2. Ethical and Moral lends itself to hyperbole and name-calling. Clustering the Enrons of the world with the referenced situation is just not accurate. The folks at Enron (allegedly) broke the law. They (allegedly) knew the rules and circumvented them. Here we are talking about voluntary dissemination of information and expertise, not breaking the law.
3. As far as I am concerned, professionally, there is lawful and unlawful, and the lawfulness of conduct has built into it society's collective moral/ethical judgment about what behaviors are tolerated. I think most attorneys view things about that way. Don't blame Hal for approaching the question from that standpoint. It is every bit as valid a line of reasoning as any other you can come up with as "moral" or "ethical".
Moving on to the issue, we all know that all business dealings more sophisticated than straight retail sales of mass produced goods have a component of information gamesmanship to them. Strictly speaking, every great deal we collectors have ever gotten on a card has come at the expense of the seller of that card. Hell, I picked up a $500 card at a recent show for $10 because the seller did not realize what he had, and I wasn't about to tell him. I simply do not believe that there is a duty incumbent on someone with a particular expertise to share that expertise with someone on the opposite side of the table in a negotiation. So, would I voluntarily show the old lady what the cards are worth? Probably not.
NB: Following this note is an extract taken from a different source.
{"r²SCAN": 4.54, "LDA": 4.5, "PBE0": 4.56, "ωB97M-V": 4.57, "Hartree–Fock": 4.64, "MP2": 4.53, "CCSD(T)": 4.57, "ZBL": 5.49, "Kr–C": 4.8, "Molière": 5.24}, "formulas'_errors_in_%_of_r²SCAN's_area": {"ZBL": 20.8, "Kr–C": 5.7, "Molière": 15.4}, "nuclear_stopping": {"Ge on Hf": {"energy_in_the_laboratory_eV": 141, "eV_Å²": {"r²SCAN": 263.0, "ZBL": 317.0}}, "Hf on Ge": {"energy_in_the_laboratory_eV": 346, "eV_Å²": {"r²SCAN": 646.0, "ZBL": 780.0}}}}, {"energy_eV": 300, "area_Å²": {"r²SCAN": 2.91, "LDA": 2.89, "PBE0": 2.91, "ωB97M-V": 2.92, "Hartree–Fock": 2.93, "ZBL": 3.42, "Kr–C": 3.09, "Molière": 3.5}, "formulas'_errors_in_%_of_r²SCAN's_area": {"ZBL": 17.5, "Kr–C": 6.3, "Molière": 20.3}, "nuclear_stopping": {"Ge on Hf": {"energy_in_the_laboratory_eV": 422, "eV_Å²": {"r²SCAN": 505.0, "ZBL": 593.0}}, "Hf on Ge": {"energy_in_the_laboratory_eV": 1037, "eV_Å²": {"r²SCAN": 1240.0, "ZBL": 1460.0}}}}, {"energy_eV": 1000, "area_Å²": {"r²SCAN": 1.65, "LDA": 1.64, "PBE0": 1.65, "ωB97M-V": 1.65, "Hartree–Fock": 1.65, "ZBL": 1.9, "Kr–C": 1.75, "Molière": 2.06}, "formulas'_errors_in_%_of_r²SCAN's_area": {"ZBL": 15.5, "Kr–C": 6.2, "Molière": 24.7}, "nuclear_stopping": {"Ge on Hf": {"energy_in_the_laboratory_eV": 1407, "eV_Å²": {"r²SCAN": 954.0, "ZBL": 1100.0}}, "Hf on Ge": {"energy_in_the_laboratory_eV": 3458, "eV_Å²": {"r²SCAN": 2340.0, "ZBL": 2710.0}}}}, {"energy_eV": 3000, "area_Å²": {"r²SCAN": 0.927, "LDA": 0.926, "PBE0": 0.927, "ωB97M-V": 0.928, "Hartree–Fock": 0.927, "ZBL": 1.03, "Kr–C": 0.955, "Molière": 1.13}, "formulas'_errors_in_%_of_r²SCAN's_area": {"ZBL": 11.1, "Kr–C": 3.0, "Molière": 22.1}, "nuclear_stopping": {"Ge on Hf": {"energy_in_the_laboratory_eV": 4221, "eV_Å²": {"r²SCAN": 1610.0, "ZBL": 1790.0}}, "Hf on Ge": {"energy_in_the_laboratory_eV": 10373, "eV_Å²": {"r²SCAN": 3950.0, "ZBL": 4390.0}}}}]}, "electronic_states": {"about": "In r²SCAN. The screening is the energy as a share of the bare nuclei's repulsion. The spin is the excess of electrons with one spin over those with the other, or 2S. Where S² is well over S(S + 1), the determinant mixes several spin states, and its spin needn't be the true ground state's. Other methods' spins are given where their lowest configuration's differs. A dipole is positive if the second atom's end is. The next configuration's energy is over the lowest's, and is given only where one that was run lies within 1 eV, other than by the coupling of its spins alone.", "values": [{"distance_Å": 0.35, "screening": 0.0847, "electrons": "37 σ, 43 π, 20 δ, 4 φ", "spin": 2, "S²": 2.01, "highest_filled_level_eV": -5.38, "dipole_D": -0.72, "spin_in_other_methods": {"LDA": 0}, "next_configuration_eV": 0.35, "starts_tried": 10}, {"distance_Å": 0.4, "screening": 0.0654, "electrons": "36 σ, 44 π, 20 δ, 4 φ", "spin": 0, "S²": 0.0, "highest_filled_level_eV": -6.88, "dipole_D": 1.5, "starts_tried": 6}, {"distance_Å": 0.45, "screening": 0.0515, "electrons": "36 σ, 44 π, 20 δ, 4 φ", "spin": 0, "S²": 0.0, "highest_filled_level_eV": -6.53, "dipole_D": 2.9, "starts_tried": 7}, {"distance_Å": 0.5, "screening": 0.0411, "electrons": "36 σ, 44 π, 20 δ, 4 φ", "spin": 0, "S²": 0.0, "highest_filled_level_eV": -5.77, "dipole_D": 3.26, "starts_tried": 10}, {"distance_Å": 0.6, "screening": 0.0263, "electrons": "38 σ, 42 π, 20 δ, 4 φ", "spin": 2, "S²": 2.01, "highest_filled_level_eV": -4.54, "dipole_D": 4.88, "next_configuration_eV": 0.08, "starts_tried": 21}, {"distance_Å": 0.7, "screening": 0.0168, "electrons": "38 σ, 43 π, 19 δ, 4 φ", "spin": 2, "S²": 2.01, "highest_filled_level_eV": -4.53, "dipole_D": 4.34, "next_configuration_eV": 0.04, "starts_tried": 22}, {"distance_Å": 0.8, "screening": 0.0111, "electrons": "38 σ, 44 π, 18 δ, 4 φ", "spin": 2, "S²": 2.01, "highest_filled_level_eV": -4.77, "dipole_D": 4.85, "next_configuration_eV": 0.81, "starts_tried": 22}, {"distance_Å": 0.9, "screening": 0.00757, "electrons": "38 σ, 44 π, 18 δ, 4 φ", "spin": 2, "S²": 2.01, "highest_filled_level_eV": -4.31, "dipole_D": 4.71, "next_configuration_eV": 0.74, "starts_tried": 19}, {"distance_Å": 1.0, "screening": 0.00525, "electrons": "38 σ, 44 π, 18 δ, 4 φ", "spin": 2, "S²": 2.01, "highest_filled_level_eV": -3.68, "dipole_D": 4.63, "next_configuration_eV": 0.39, "starts_tried": 20}, {"distance_Å": 1.1, "screening": 0.00365, "electrons": "39 σ, 44 π, 17 δ, 4 φ", "spin": 2, "S²": 2.01, "highest_filled_level_eV": -4.32, "dipole_D": 2.13, "next_configuration_eV": 0.3, "starts_tried": 18}, {"distance_Å": 1.2, "screening": 0.00253, "electrons": "39 σ, 44 π, 17 δ, 4 φ", "spin": 2, "S²": 2.01, "highest_filled_level_eV": -4.37, "dipole_D": 2.25, "next_configuration_eV": 0.24, "starts_tried": 49}, {"distance_Å": 1.3, "screening": 0.00174, "electrons": "39 σ, 44 π, 17 δ, 4 φ", "spin": 2, "S²": 2.01, "highest_filled_level_eV": -4.2, "dipole_D": 2.28, "spin_in_other_methods": {"LDA": 0, "ωB97M-V": 0, "MP2": 0, "CCSD(T)": 0}, "next_configuration_eV": 0.12, "starts_tried": 49}, {"distance_Å": 1.4, "screening": 0.00119, "electrons": "40 σ, 44 π, 16 δ, 4 φ", "spin": 0, "S²": 0.8, "highest_filled_level_eV": -4.41, "dipole_D": 1.74, "spin_in_other_methods": {"Hartree–Fock": 2}, "next_configuration_eV": 0.04, "starts_tried": 46}, {"distance_Å": 1.5, "screening": 0.000798, "electrons": "40 σ, 44 π, 16 δ, 4 φ", "spin": 0, "S²": 0.65, "highest_filled_level_eV": -4.45, "dipole_D": 1.28, "spin_in_other_methods": {"Hartree–Fock": 2}, "next_configuration_eV": 0.22, "starts_tried": 46}, {"distance_Å": 1.6, "screening": 0.000515, "electrons": "40 σ, 44 π, 16 δ, 4 φ", "spin": 0, "S²": 0.51, "highest_filled_level_eV": -4.53, "dipole_D": 0.76, "spin_in_other_methods": {"Hartree–Fock": 2}, "next_configuration_eV": 0.27, "starts_tried": 42}, {"distance_Å": 1.8, "screening": 0.000142, "electrons": "40 σ, 44 π, 16 δ, 4 φ", "spin": 0, "S²": 0.57, "highest_filled_level_eV": -4.75, "dipole_D": 1.71, "spin_in_other_methods": {"Hartree–Fock": 2}, "next_configuration_eV": 0.21, "starts_tried": 43}, {"distance_Å": 2.0, "screening": -6.01e-05, "electrons": "40 σ, 44 π, 16 δ, 4 φ", "spin": 0, "S²": 0.3, "highest_filled_level_eV": -4.9, "dipole_D": 2.46, "spin_in_other_methods": {"Hartree–Fock": 2}, "next_configuration_eV": 0.38, "starts_tried": 43}, {"distance_Å": 2.2, "screening": -0.000157, "electrons": "40 σ, 44 π, 16 δ, 4 φ", "spin": 0, "S²": 0.0, "highest_filled_level_eV": -4.68, "dipole_D": 2.93, "spin_in_other_methods": {"ωB97M-V": 2, "Hartree–Fock": 4}, "next_configuration_eV": 0.09, "starts_tried": 41}]}, "convergence_with_the_basis": [{"distance_Å": 0.5, "r²SCAN_eV": {"double_zeta": 2759.3, "triple_zeta": 2726.6, "quadruple_zeta": 2720.9}, "triple_over_quadruple_in_%": 0.2}, {"distance_Å": 0.9, "r²SCAN_eV": {"double_zeta": 282.6, "triple_zeta": 279.0, "quadruple_zeta": 277.7}, "triple_over_quadruple_in_%": 0.5}, {"distance_Å": 1.4, "r²SCAN_eV": {"double_zeta": 28.35, "triple_zeta": 28.21, "quadruple_zeta": 27.95}, "triple_over_quadruple_in_%": 0.9}, {"distance_Å": 1.8, "r²SCAN_eV": {"double_zeta": 2.603, "triple_zeta": 2.616, "quadruple_zeta": 2.582}, "triple_over_quadruple_in_%": 1.3}], "against_VASP": {"about": "How close VASP's PAW files can come. These are other runs than those above: r²SCAN without spin and with Fermi smearing of 0.3 eV, for the pair and its atoms, so that both codes treat spin and occupations alike. The values are free energies. VASP had its PBE-made files, a cubic box of 11 Å and the stated cutoff. Its error is against PySCF with all electrons, and includes those of its frozen cores, its overlapping spheres, its cutoff and its box, and that of PySCF's basis. The box's reached 3.5% in tests with Cs, at 3 eV. VASP's error is given as a percentage only where the all-electron repulsion is over 3 eV. A null is a run that didn't converge or finish, as VASP's may not where its spheres overlap far.", "values": [{"distance_Å": 1.0, "all_electrons_eV": 174.1, "VASP_eV": {"Ge and Hf at 400 eV": 58.72, "Ge_d and Hf_pv at 400 eV": 167.2, "Ge_sv_GW and Hf_sv_GW at 900 eV": 210.2}, "error_in_%": {"Ge and Hf at 400 eV": -66.3, "Ge_d and Hf_pv at 400 eV": -3.9, "Ge_sv_GW and Hf_sv_GW at 900 eV": 20.8}}, {"distance_Å": 1.1, "all_electrons_eV": 109.9, "VASP_eV": {"Ge and Hf at 400 eV": 44.99, "Ge_d and Hf_pv at 400 eV": 106.6, "Ge_sv_GW and Hf_sv_GW at 900 eV": 125.1}, "error_in_%": {"Ge and Hf at 400 eV": -59.1, "Ge_d and Hf_pv at 400 eV": -3.0, "Ge_sv_GW and Hf_sv_GW at 900 eV": 13.8}}, {"distance_Å": 1.2, "all_electrons_eV": 69.71, "VASP_eV": {"Ge and Hf at 400 eV": 33.98, "Ge_d and Hf_pv at 400 eV": 67.56, "Ge_sv_GW and Hf_sv_GW at 900 eV": 74.95}, "error_in_%": {"Ge and Hf at 400 eV": -51.3, "Ge_d and Hf_pv at 400 eV": -3.1, "Ge_sv_GW and Hf_sv_GW at 900 eV": 7.5}}, {"distance_Å": 1.3, "all_electrons_eV": 44.24, "VASP_eV": {"Ge and Hf at 400 eV": 25.21, "Ge_d and Hf_pv at 400 eV": 42.48, "Ge_sv_GW and Hf_sv_GW at 900 eV": 45.5}, "error_in_%": {"Ge and Hf at 400 eV": -43.0, "Ge_d and Hf_pv at 400 eV": -4.0, "Ge_sv_GW and Hf_sv_GW at 900 eV": 2.9}}, {"distance_Å": 1.4, "all_electrons_eV": 27.91, "VASP_eV": {"Ge and Hf at 400 eV": 18.25, "Ge_d and Hf_pv at 400 eV": 26.5, "Ge_sv_GW and Hf_sv_GW at 900 eV": 27.92}, "error_in_%": {"Ge and Hf at 400 eV": -34.6, "Ge_d and Hf_pv at 400 eV": -5.1, "Ge_sv_GW and Hf_sv_GW at 900 eV": 0.0}}, {"distance_Å": 1.5, "all_electrons_eV": 17.29, "VASP_eV": {"Ge and Hf at 400 eV": 12.63, "Ge_d and Hf_pv at 400 eV": 16.28, "Ge_sv_GW and Hf_sv_GW at 900 eV": 17.07}, "error_in_%": {"Ge and Hf at 400 eV": -26.9, "Ge_d and Hf_pv at 400 eV": -5.8, "Ge_sv_GW and Hf_sv_GW at 900 eV": -1.3}}, {"distance_Å": 1.6, "all_electrons_eV": 10.23, "VASP_eV": {"Ge and Hf at 400 eV": 8.043, "Ge_d and Hf_pv at 400 eV": 9.585, "Ge_sv_GW and Hf_sv_GW at 900 eV": 10.05}, "error_in_%": {"Ge and Hf at 400 eV": -21.4, "Ge_d and Hf_pv at 400 eV": -6.3, "Ge_sv_GW and Hf_sv_GW at 900 eV": -1.8}}, {"distance_Å": 1.8, "all_electrons_eV": 2.173, "VASP_eV": {"Ge and Hf at 400 eV": 1.597, "Ge_d and Hf_pv at 400 eV": 1.966, "Ge_sv_GW and Hf_sv_GW at 900 eV": 2.08}}, {"distance_Å": 2.0, "all_electrons_eV": -1.485, "VASP_eV": {"Ge and Hf at 400 eV": -1.69, "Ge_d and Hf_pv at 400 eV": -1.551, "Ge_sv_GW and Hf_sv_GW at 900 eV": -1.533}}, {"distance_Å": 2.2, "all_electrons_eV": -2.96, "VASP_eV": {"Ge and Hf at 400 eV": -3.019, "Ge_d and Hf_pv at 400 eV": -2.978, "Ge_sv_GW and Hf_sv_GW at 900 eV": -2.977}}, {"distance_Å": 2.4, "all_electrons_eV": -3.337, "VASP_eV": {"Ge and Hf at 400 eV": -3.331, "Ge_d and Hf_pv at 400 eV": -3.33, "Ge_sv_GW and Hf_sv_GW at 900 eV": -3.335}}]}, "notes_on_the_results": {"doubts": ["At 1.6, 2 Å a coupled-cluster amplitude is over 0.25, so one determinant describes the pair poorly, and MP2 and CCSD(T) are less sure there."]}, "run_times": ["a free atom's levels in PySCF, in r²SCAN and then Hartree–Fock, to choose its frozen core, 2 runs (1 atoms): 3 to 20 s each on 16 vCPUs (AMD EPYC).", "all-electron runs of a free atom in PySCF: a search of its configurations in r²SCAN, and then LDA, PBE0, ωB97M-V, Hartree–Fock, MP2 and CCSD(T), 2 runs (1 atoms): 18 to 657 s each on 16 vCPUs (AMD EPYC).", "all-electron runs of the pair at each distance in PySCF: a search of its configurations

I would try to get them for as little as I could, without lying to her (that is fraudulent conduct).
Now, applying that to the real world, as I have often had to do as a dealer/collector, if someone came to me and said in essence "here are these cards, what will you give me for them?" I would ask myself "Who is this person? Is what I could make from this deal worth it to me to lose this person as a friend/contact if they find out I paid them a pittance for this collection?"